Watch: Sen. Barack Obama says that Sen. John McCain was 'wrong' in supporting the war in Iraq.
At a debate Friday, Sept. 26, in Oxford, Mississippi, Republican presidential nominee Sen. John McCain attacked Democratic rival Sen. Barack Obama's stance on the "surge" of troops in Iraq. "Senator Obama said the surge could not work, said it would increase sectarian violence, said it was doomed to failure," McCain said. "Recently on a television program, he said it exceeded our wildest expectations."
Get the facts!
In a January 10, 2007, speech, President Bush announced plans to increase the number of troops in Iraq by about 20,000 in an effort to quell violence throughout the country and especially in Baghdad. By spring 2008, as the number of deaths and other violence in Iraq began to drop, Bush and other supporters - including McCain - were hailing the "surge" as a success and giving it much of the credit for the improvements.
In Congress, Obama was one of many lawmakers who spoke against the plan. "I am not persuaded that 20,000 additional troops in Iraq is going to solve the sectarian violence there. In fact, I think it will do the reverse," he said in a response to Bush's speech. On at least some occasions, Obama - who has campaigned on a promise to end the war in Iraq - said he wasn't questioning the ability of U.S. troops, but the long-term political impact the surge would have.

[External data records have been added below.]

DFT results

monoclinic CaP$_{3}$ (#12) | r2SCAN | lowest zone-centre optic mode frequency (negative when imaginary): 66.07 cm-1
cubic Eu$_{2}$FeH$_{6}$ (#225), +1% biaxial strain in the (001) plane, other dimensions held | PBEsol | computed energy gap: 0.00 eV
cubic CrCo$_{2}$Al (#225), +2% biaxial strain in the (001) plane, other dimensions held | r2SCAN | average distance from each atom to its closest neighbor: 2.486 Å | min. Co–1NN distance: 2.486 Å | longest Co–neighbour distance in the first coordination sphere: 2.486 Å
orthorhombic ordered AlP$_{0.75}$As$_{0.25}$ (#38) | TASK | CBM effective mass: 0.30 m_e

When SrScIr2Ga2 [No. 164] is calculated with DFT-r2SCAN, the theoretical band gap is 0.0 eV.

When TiVGe2Si2 [No. 22] is calculated with r2SCAN+SOC, the formation energy is -0.3 eV per atom.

Calculated properties

| compound | space group | case | functional | γ_surf [J/m²] |
|---|---|---|---|---|
| osmium silicide OsSi2 | Cmce | (211) surface plane | r2SCAN+rVV10 | 2.4 |
| ZrPdGa2 | Pnma | (103) surface | DFT (r2SCAN) | 1.7 |
| ZrSrGeO5 | C2/c | (100) surface plane | DFT (r2SCAN) | 0.7 |
| MgAg6Zn6 intermetallic | Immm | (001) surface plane | DFT (r2SCAN) | 1.0 |
| La4Pd3Cu intermetallic | Pmm2 | (112) surface plane | DFT (LDA) | 1.1 |
| titanium molybdenum silicide Ti4Mo2Si5 | Ibam | (121) surface plane | DFT (r2SCAN) | 2.2 |
| Heusler InPd2Lu | - | (211) surface plane | DFT (r2SCAN) | 1.4 |
| HfRe2 intermetallic | P63/mmc | (20-23) surface plane | DFT (r2SCAN) | 3.2 |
DFT results

aluminum tantalate (C2/m, no. 12), Ni at an interstitial site (Niᵢ) by the study of a defect (r²SCAN, against HSE06's band edges) => ΔHf of the defect at EF = E_VBM + Eg/2 in its most favorable growth limit 1.43 eV, energy to form the interstitial from its elemental reservoir at a mid-gap Fermi level 1.43 eV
Calculated properties

formula & space group & case & method & remark & electron effective mass [m0] \\
\hline
ilmenite-type MnNiO3 & R-3 & +1.5% uniaxial strain along [1-100] & DFT-PBE & not the ground state; doubtful: the gap is so narrow that the bands may be inverted & 2.32 \\
ordered Mg0.125Zn0.875O & Cm, #8 & uniaxially strained by +3% along [100] & PBE+D3(BJ) & - & 0.18 \\
PdPtS4 & - & 2D sheet, in-plane ε_xx = ε_yy = -3% & rev-vdW-DF2 & - & 0.50 \\
ordered Ge1.5Si1.5N4 & Imm2, #44 & uniaxially strained by +2.25% along [100] & PBEsol+D3 & - & 0.37 \\
Cu4ClI3 & Cm & - & GFN1-xTB (tight binding) & - & 0.23 \\
Cl2Cu2P2Si & Fmm2, #42 & - & DFT-PBE & doubtful & 0.40 \\
Na2PdC2 & P-3m1 & +2.4% biaxial strain in the (0001) plane & DFT (LDA) & - & 0.20 \\
ordered Ge0.5Si0.5N & P3m1, #156 & - & PBE+D3(BJ) & - & 0.51 \\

DFT results

ZrPtCu2 (space group Cmcm); SOGGA; N(E) within ~0.2 eV of E_F 0.555 states/eV per atom
La2PtNiZn4 (space group Amm2); HSE06; N(E) within ~0.2 eV of E_F 0.363 states/eV per atom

At the PBEsol ΔSCF on r2SCAN+rVV10 geometries level, a surface Ir atom (bonded to H, O and 9 Ir; 1.2 Å below the adsorbate-free surface's top heavy atom) beside reacted B2H6 (split into B2H4 (on Ir and O) and 2 × H (on Ir)) on p(2×2)-O/Ir(111) (0.25 ML, fcc hollow) (surface coverage 0.98 nm⁻²) (remark: its lab check passed, but had no case like this; other products may be lower) shows an Ir 4f7/2 core-level binding energy (CLBE, Fermi-level reference, aligned to one measured peak) of 60.64 eV and a XPS chemical shift of Ir 4f7/2 from the substrate component of -0.17 eV.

1. monoclinic MoSn4S10 in C2/m, no. 12, 2D sheet, 1 layer: r²SCAN+rVV10 mean distance to the nearest neighbour 2.517 Å, height between the outermost atoms 2.936 Å, lattice constant a 6.311 Å, lattice constant b 18.26 Å
2. Sc2SbSe in P-6m2, (11-20) surface, 5.9 Å film: HSE06 computed band gap 0.00 eV
3. Y3Zn2Ga in P-3m1, (10-10) surface, 8.6 Å film: vdW-DF (remark: doubtful: it includes the strain energy of another functional's geometry) surface energy 1.25 J/m2
4. Ta7NbC4 in Pm: PET-OMat-S (machine-learned potential) bulk modulus 243 GPa
5. orthorhombic MoRh2Ni in Amm2, no. 38: HSE12 computed band gap 0.00 eV
6. rhombohedral AgAl7 in R-3m, no. 166, (11-20) slab, 4.3 Å film: r²SCAN mean distance to the nearest neighbour 2.772 Å, distance between the film's outermost nuclei 2.930 Å, shortest distance between two atoms 2.736 Å
7. triclinic Sn2Si5C2Ge5 in P1, no. 1, Ge_Si^{0} defect (site 3 of 5), 28-atom cell, from the pure elements: SOGGA (remark: doubtful: it includes the strain energy of another functional's geometry) formation energy 0.26 eV
8. TaMo2S3Se3 in Cm, sheet, 1 layer: rVV10 formation energy -0.74 eV/atom
9. tetragonal IrSn4 in P4/nbm, no. 125: LDA (remark: doubtful: it includes the strain energy of another functional's geometry) formation energy -0.23 eV/atom
10. hexagonal yttrium fluoroselenide in P63/mmc, no. 194: HSE06 computed smallest direct gap 3.599 eV
11. tetragonal Hf2VC3 in I4/mmm, no. 139: rev-vdW-DF2 density of states within about 0.2 eV of the Fermi level 0.381 states/eV per atom
12. orthorhombic Pd5CuSn2 in Pbam, no. 55: LDA density of states within about 0.4 eV of the Fermi level 0.374 states/eV per atom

* LaRu2P2 (space group #139): PBE lattice parameter a 4.050 Å, lattice parameter c 10.88 Å, theoretical density 7.504 g/cc, mean NN distance 2.522 Å, shortest interatomic distance 2.338 Å; vs experiment: a = 4.025, c = 10.662 Å (ThCr2Si2-type tetragonal, powder X-ray diffraction)
* GaIn6P7 (space group R3m): PBEsol lattice parameter a 4.114 Å, lattice parameter c 70.59 Å
* Zr5Al2C3 (space group #12), B dopant on a C site (B_C) (site 2 of 2), 1/9 substitution: PBEsol lattice parameter a 5.734 Å, b-axis length 3.311 Å, lattice parameter c 17.32 Å, average distance from the dopant site to its 6 nearest neighbors 2.333 Å, relative change in volume per atom 0.920 %
* PdAu2Ag2Sb (space group #115), Cd dopant on an Ag site (Cd_Ag) (next to 4 Au and 4 Pd), 12.5% Cd doping: LDA lattice parameter a 4.098 Å, lattice parameter c 7.159 Å, average distance from the dopant site to its 8 nearest neighbors 2.802 Å, relative change in volume per atom 0.501 %
* HfNbCN (space group #156), W dopant on a Nb site (W_Nb), 11.1% W doping: r²SCAN lattice parameter a 3.103 Å, lattice parameter c 5.443 Å, average distance from the dopant site to its 6 nearest neighbors 2.196 Å, relative change in volume per atom -0.548 %
* In5P3As2 (space group #8): PBE lattice parameter a 14.18 Å, b-axis length 4.279 Å, lattice parameter c 10.48 Å, theoretical density 4.904 g/cc, mean NN distance 2.601 Å, conventional unit cell angle β 119.5 degrees
* NiTe2 (space group #12), Co dopant on a Ni site (Co_Ni), -0.75% biaxial strain in the (10-10) plane, 1/8 doping: rev-vdW-DF2 lattice parameter a 6.799 Å, b-axis length 3.808 Å, lattice parameter c 5.082 Å, average distance from the dopant site to its 6 nearest neighbors 2.542 Å, relative change in volume per atom -0.164 %
* Zn5S4Se (space group #44): r²SCAN lattice parameter a 3.851 Å, b-axis length 19.25 Å, lattice parameter c 5.435 Å, theoretical density 4.403 g/cc, mean NN distance 2.342 Å, shortest interatomic distance 2.329 Å
* beta-Sn3N4: PBE lattice parameter a 8.936 Å, lattice parameter c 3.470 Å, theoretical density 5.705 g/cc, mean NN distance 2.051 Å, shortest interatomic distance 2.047 Å; vs experiment: Sn3N4 (γ, spinel, Fd-3m): density 7.42 g/cm³
* WTaS3Se (space group #156), As dopant on a Se site (As_Se), 1/4 substitution: PBE+D3(BJ) lattice parameter a 3.262 Å, lattice parameter c 12.10 Å, average distance from the dopant site to its 3 nearest neighbors 2.565 Å, relative change in volume per atom -0.409 %
* Cd2ZnSe3 (space group #156): PBEsol lattice parameter a 4.177 Å, lattice parameter c 20.71 Å
* TaNbAl6 (space group C2/m): PBEsol lattice parameter a 9.361 Å, b-axis length 3.830 Å, lattice parameter c 7.660 Å, theoretical density 5.776 g/cc, mean NN distance 2.706 Å, conventional unit cell angle β 114.2 degrees
* TaNbSSe3 (space group #156), Cl dopant on a Se site (Cl_Se) (site 2 of 6), 1/18 substitution: PBE+D3(BJ) lattice parameter a 3.384 Å, lattice parameter c 24.51 Å, average distance from the dopant site to its 3 nearest neighbors 2.540 Å, relative change in volume per atom -0.044 %
* Hf2Cd (space group I4/mmm): PBE lattice parameter a 3.099 Å, lattice parameter c 13.74 Å, theoretical density 11.81 g/cc, mean NN distance 3.077 Å, shortest interatomic distance 3.066 Å; vs experiment: a = 3.27, c = 11.88 Å (MoSi2 type)
* BiSbSe2I2 (space group #31), As dopant on a Se site (As_Se) (next to 1 Bi and 2 Sb), 1/8 substitution: PBE+D3(BJ) lattice parameter a 4.128 Å, b-axis length 8.676 Å, lattice parameter c 10.46 Å, average distance from the dopant site to its 3 nearest neighbors 2.772 Å, relative change in volume per atom -0.350 %
* W3MoS8 (space group #187), As dopant on a S site (As_S) (site 1 of 4), 1/24 substitution: rVV10 lattice parameter a 3.224 Å, lattice parameter c 24.86 Å, average distance from the dopant site to its 3 nearest neighbors 2.575 Å, relative change in volume per atom 0.338 %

First-principles data

Crystal & Symmetry & Case & Method & Remark & γ$_{surf}$ [J/m²] \\
\hline
MgLa$_{2}$O$_{4}$ & Cmce & (110) face, 5.0 Å thick & WC & doubtful: it includes the strain energy of another functional's geometry & 1.24 \\
β-strontium carbodiimide & - & (11$\bar{2}$0) face, 5.9 Å thick & CHGNet 0.3.0 (machine-learned potential) & - & 0.42 \\
Pd$_{7}$SnGe$_{2}$ & I4/mmm & (100) face, 4.0 Å thick & GGA-PBEsol & - & 1.46 \\
η-Mn3N2 & I4/mmm & (101) surface, 8.2 Å film & HSE & not the ground state; doubtful: it includes the strain energy of another functional's geometry & 1.40 \\
SrMg$_{4}$Ga$_{2}$ & Cmmm & (100) face, 9.0 Å thick & r2SCAN+SOC & doubtful: it includes the strain energy of another functional's geometry & 0.89 \\
V$_{8}$Mo$_{4}$Cr & C2/m & (110) face, 7.6 Å thick & WC & doubtful: it includes the strain energy of another functional's geometry & 3.38 \\
ZrTa$_{2}$NbN$_{4}$ & P$\bar{6}$m2 & (11$\bar{2}$0) face, 7.5 Å thick & SevenNet-l3i5 (machine-learned potential) & - & 1.94 \\
NiAl$_{5}$ & P4/mmm & (110) face, 5.9 Å thick & EAM (force field) & - & 1.19 \\
Ba$_{2}$La$_{4}$As$_{3}$N$_{2}$ & I4/mmm & (101) face, 4.8 Å thick & GGA-PBEsol & - & 0.61 \\
LaGa2Ge2 & P-3m1 & (11-20) surface, 6.6 Å film & LDA & doubtful: it includes the strain energy of another functional's geometry & 0.90 \\
Mg$_{2}$Cd$_{3}$STe$_{4}$ & R3m & (11$\bar{2}$0) face, 8.9 Å thick & rSCAN & doubtful: it includes the strain energy of another functional's geometry & 0.26 \\
Co$_{2}$Pd$_{2}$Ni$_{3}$ & R3m & (11$\bar{2}$0) face, 6.4 Å thick & MACE-MPA-0 (machine-learned potential) & - & 1.90 \\
half-Heusler ZrRuSb & - & (110) face, 11.1 Å thick & HSE & doubtful: it includes the strain energy of another functional's geometry & 1.41 \\
RuPtNi$_{2}$ & P4/mmm & (110) face, 5.6 Å thick & WC & doubtful: it includes the strain energy of another functional's geometry & 2.92 \\
Mn$_{2}$Fe$_{3}$Ni$_{2}$ & C2/m & (100) face, 4.9 Å thick & MEAM (force field) & not the ground state & 1.95 \\
NbIr$_{8}$ & I4/mmm & (110) face, 5.8 Å thick & GGA-PBEsol & - & 3.16 \\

DFT results

Crystal	Symmetry	Case	Functional	Remark	Result
ZnCd5SeS3Te2	Cm, No. 8	-3% biaxial strain in the (010) plane	PET-OMAD-S (machine-learned potential)	without LO-TO splitting	ω_max(Γ) 304 cm^-1
SrAg2GeCl6	R3, No. 146	-	B3PW91	-	computed electronic band gap 4.7 eV
Ta2O5	Pmmn, No. 59	+3% uniaxial strain along [010]	r2SCAN meta-GGA	without LO-TO splitting	ω_max(Γ) 959 cm^-1
CoAsO4	C2/m, No. 12	-	r2SCAN+D3(BJ)	-	lattice parameter a 10.21 Å; lattice parameter b 2.824 Å; unit-cell parameter c 4.839 Å; ρ 5.321 g/cm³; ⟨dNN⟩ 1.849 Å; average distance from As to its 6 nearest neighbors 1.862 Å
CsIrS2	P-3m1	-	GGA-PBEsol	-	ε(0) 12
Al2Pt5Sc	I4/mmm, No. 139	on the lattice of YPt5Al2	LDA+U+SOC	-	computed electronic band gap 0.0 eV
CuPd	P4/mmm, No. 123	on the lattice of AuCu	GGA-PBEsol	-	electronic density of states near the Fermi level (within about 0.2 eV) 0.699 states/eV per atom; avg. Fermi velocity vF 4.562 10⁵ m/s
NaFePb2O6	R3	-	HSE06 hybrid DFT	-	maximum spin magnetic moment on a single atom 2.687 μB
Ni4TiZrSi4	Cmmm, No. 65	-	r2SCAN meta-GGA	-	cell volume per atom 13 Å3/atom
Co5NiTi	P4/mmm, No. 123	-	r2SCAN meta-GGA	doubtful; without LO-TO splitting	ω_max(Γ) 299 cm^-1
V2HfSrO8	C2/m, No. 12	-	MS2	doubtful: it includes the strain energy of another functional's geometry	formation energy from the elements -2.8 eV atom⁻¹
Ca2MnTeO6	Fm-3m	-	HSE12	not the ground state	magnetic moment 0.5 μB per atom
AlBAs2	R3m, No. 160	-	CHGNet 0.3.0 (machine-learned potential)	-	lowest q = 0 optical phonon frequency ν_opt (minus sign if imaginary) 71.05 cm^-1
Rb2SCl4IBr	I4mm	-	r2SCAN+D3(BJ)-ATM+SOC	-	formation energy from the elements -1.2 eV atom⁻¹
LiSb3O4Cl2	Amm2, No. 38	-	HSE06 hybrid DFT	-	computed minimum direct band gap 3.489 eV
Rh3Ni3Sc2B4	Cmmm, No. 65	-	HSE06 hybrid DFT	doubtful: the cell and its end members may not have kept one structure	enthalpy of mixing ΔH_mix from the P6/mmm end members ScRh3B2 and ScNi3B2 3.895 meV/atom
Ga2In4P3As3	Pmm2, No. 25	-	r2SCAN meta-GGA	-	formation energy from the elements -0.4 eV atom⁻¹
Mo3FeV4	Fmmm, No. 69	-	HSE06 hybrid DFT	-	formation energy from the elements 0.1 eV atom⁻¹
SnSiO4	P2/c, No. 13	-	GGA-PBEsol	doubtful	hole eff. mass (directional harmonic avg.) 1.959 m0
V2ZrN	Cmmm	-	RPA@r2SCAN	-	formation energy from the elements -0.8 eV atom⁻¹
TiPtCuAl	F-43m	-	DFT-LDA	-	electronic density of states near the Fermi level (within about 0.2 eV) 0.391 states/eV per atom; avg. Fermi velocity vF 2.608 10⁵ m/s
Te2Se	P6_3mc, No. 186	at 6 GPa	DFT-LDA	-	cell volume per atom 25 Å3/atom
Mg4SiGeO8	P3m1, No. 156	-	GGA-PBEsol	-	formation energy from the elements -2.6 eV atom⁻¹
Lu3LaN2Se2F2	Cm, No. 8	+1% biaxial strain in the (010) plane	r2SCAN meta-GGA	-	cell volume per atom 19 Å3/atom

Computed values

When bulk InS (Pnnm) is measured, the band gap is 1.9 eV (single crystal, 300 K, optical measurements).
Q: What does PBE+D3(BJ) give for a 2D sheet of InS in R3m (4-layer slab)?
A: The computed band gap is 1.0 eV.

Q: What does HSE06 give for Sn2S3Se in Cm?
A: The computed band gap is 1.5 eV.

In the lab, bulk HfGe2 (Cmcm) shows a band gap of 0 eV (a metal, no gap).
Q: What does PBE give for the (010) surface of HfGe2 in Cmcm (22.1 Å film)?
A: The computed band gap is 0.0 eV.

Task: estimate the PBEsol result for In2GaAs2Sb(11-20) in P3m1 (8.6 Å slab).
Answer: computed band gap 0.8 eV

Q: What does HSE06@PBE give for tetragonal SrC2(1 1 0) in I4/mmm (14.6 Å slab)?
A: The computed band gap is 2.9 eV.

Q: What does HSE06@PBE give for GaAl2As3(1 0 0) in Imm2 (12.1 Å slab)?
A: The computed band gap is 1.7 eV.

Q: What does SCAN give for a (110)-oriented slab of AlSb (around 9 angstroms thick, outermost antimony swapped out for arsenic)?
A: The computed band gap is 1.1 eV.

As measured, PbI2 (P63mc) has a band gap of 2.44 eV (nanostructure, 27 nm, band-edge photoluminescence peak wavelength).
Q: What does LDA give for 4H-PbI2 in P63mc?
A: The computed band gap is 2.1 eV.

Q: What does HSE06@PBE give for Cd2HgZn5S8 in Pm?
A: The computed band gap is 2.4 eV.

As measured, bulk LiF (rock-salt, Fm-3m) has a band gap of 14.0 eV (approximate).
Task: estimate the HSE06@PBE result for LiF(0 0 1) (16.0 Å slab).
Answer: computed band gap 8.7 eV

Experiment gives GeO2 (rutile, P42/mnm) a band gap of 4.68 eV (10 K, optical absorption).
Task: estimate the PBE+D3(BJ) result for GeO2 in P6422.
Answer: computed band gap 3.3 eV

In the lab, bulk PdSi (B31, Pnma) shows a band gap of 0 eV (a metal, no gap).
Task: estimate the PBE result for PdSi(0 0 1) in P4/nmm (20.1 Å slab).
Answer: computed band gap 0.0 eV

As measured, Lu2O3 (cubic, Ia-3) has a band gap of 5.8 eV.
Q: What does PBEsol give for Lu2O3 in R-3c?
A: The computed band gap is 4.0 eV.

In the lab, MgZnO2 (alloy, P63mc) shows a band gap of 4.5 eV (film).
Q: What does PBE give for the (11-20) surface of MgZnO2 in P3m1 (9.9 Å film)?
A: The computed band gap is 2.0 eV.

Q: What does GFN1-xTB (tight binding) give for SnCSi6 in R3m?
A: The computed band gap is 0.0 eV.

Q: What does PBEsol give for the (100) surface of Mg2SnSiN4 in I-4 (9.4 Å film) (remark: doubtful: the gap is so narrow that the bands may be crossed or inverted)?
A: The computed band gap is 0.1 eV.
First-principles data

Compound  Space group  System  Method  Remark  Net magnetic moment [μB/atom]  observed
half-Heusler MnPtSb  -  -  WC  -  1.3  saturation moment per atom 1.33 μB (C1_b half-Heusler)
Y₂Mn₃Sb₃O₁₄  C2/m  -  r2SCAN  -  0.2  -
Ti₄Cr₂Ge₅  Ibam  -  PBE  -  0.0  -
briartite (Cu₂FeGeS₄)  -  -  PBEsol  -  0.5  -
CrB-type NdGa  -  -1% biaxial strain in the (010) plane  PBE  -  1.9  -
MgCr₃Fe₂O₈  Cm  -  PBE+U  -  0.4  -
EuFe₂PAs  I4mm  -  WC  -  1.4  -
SrY₂FeO₅  P4/mbm  -  PBE+U  -  0.4  -
hexagonal close-packed Ni  -  +1.5% biaxial strain in the (0001) plane  PBEsol  -  0.6  unstrained Ni (phase not stated): saturation moment per atom 0.62 μB (total moment, spin plus orbital)
Mn2Fe2PtNi5  P4mm  +1% uniaxial strain along [001]  PBE  -  1.6  -
MnTe  P6₃/mmc  at 3 GPa  r2SCAN  -  0.0  -
CsCl-type CoSi  Pm3̄m  -  HSE06  -  0.5  -
BaMnAsCl  Cm  +1.2% biaxial strain in the (001) plane  HSE06  -  0.0  -
ReMnPt₄Ga₂  R3̄m  at 1.5 GPa  PBE  doubtful: the cell may not be fully relaxed  0.7  -
EuYN₂  P6̄m2  at 5 GPa  PBEsol  -  1.5  -
VFeTiO₅  Cm  -  PBEsol  -  0.0  -
Fe₂SeTe  P3̄m1  -  PBEsol  -  1.1  -
MgCoO₂  Pmc2₁  -2.25% biaxial strain in the (001) plane  PBEsol  -  0.0  -
FeZnO2  P-6m2  -  r2SCAN  not the ground state  1.0  -
D03 Fe₃Ni  -  at 6 GPa  LDA  -  2.1  -
Co₃Fe  Pm3̄m  on the lattice of Pt3Fe  PBEsol  -  2.0  -
Sb₂FeAlO₆  C2/m  -  LAK  doubtful  0.2  -
Mg₂LaNi₉  R3̄m  -  PW91  doubtful  0.0  -
MnFe₂Co  P2/m  -2% biaxial strain in the (001) plane  r2SCAN  -  2.5  -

{"formula": "HfSHBr", "sg": "R3m", "xc": "rev-vdW-DF2", "volume per atom [Å³ per atom]": 17.5}
{"formula": "cubic Cu4 In1 Pd1", "sg": "F-43m", "xc": "r2SCAN", "DOS within ~0.4 eV of E_F [states/eV per atom]": 0.343}
{"formula": "Ba1 Ga3 Pt1", "case": "(100) slab, thickness ~11 Å, Al replacing the outermost Ga atoms", "xc": "HSE06", "DOS within ~0.2 eV of E_F [states/eV per atom]": 0.514}
{"formula": "tetragonal La1 O6 Sn1 Ti1", "sg": "I-4", "xc": "r2SCAN", "formation energy [eV/atom]": -2.62}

DFT results

With HSE06 hybrid DFT, we obtain for CsZnSbBrCl5 (P1) (remark: doubtful: it includes the strain energy of another functional's geometry) an energy of mixing from CsZnSbCl6 and CsZnSbBr6 in the P312 structure of -1.416 meV/atom.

Calculated properties

1. rhombohedral Al2B3N5 (space group R3m, No. 160), under 10 GPa pressure: SCAN0 calculated minimum direct energy gap 6.276 eV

"Even those who support the escalation have acknowledged that 20,000, 30,000, even 40,000 more troops placed temporarily in places like Baghdad are not going to make a long-term difference," he said in a March 19, 2007, interview on CNN's "Larry King Live."
In a September 4 interview this year, Obama said the military surge "succeeded beyond our wildest dreams," but that goals laid out by Bush, including turning over control of all Iraqi provinces to that nation's security forces, have not been achieved. "There's an underlying problem with what we've done," Obama said. "We have reduced the violence, but the Iraqis still haven't taken responsibility."
The Verdict: True, but incomplete. While acknowledging the surge's military success, Obama says the political goals it was meant to secure have not been met.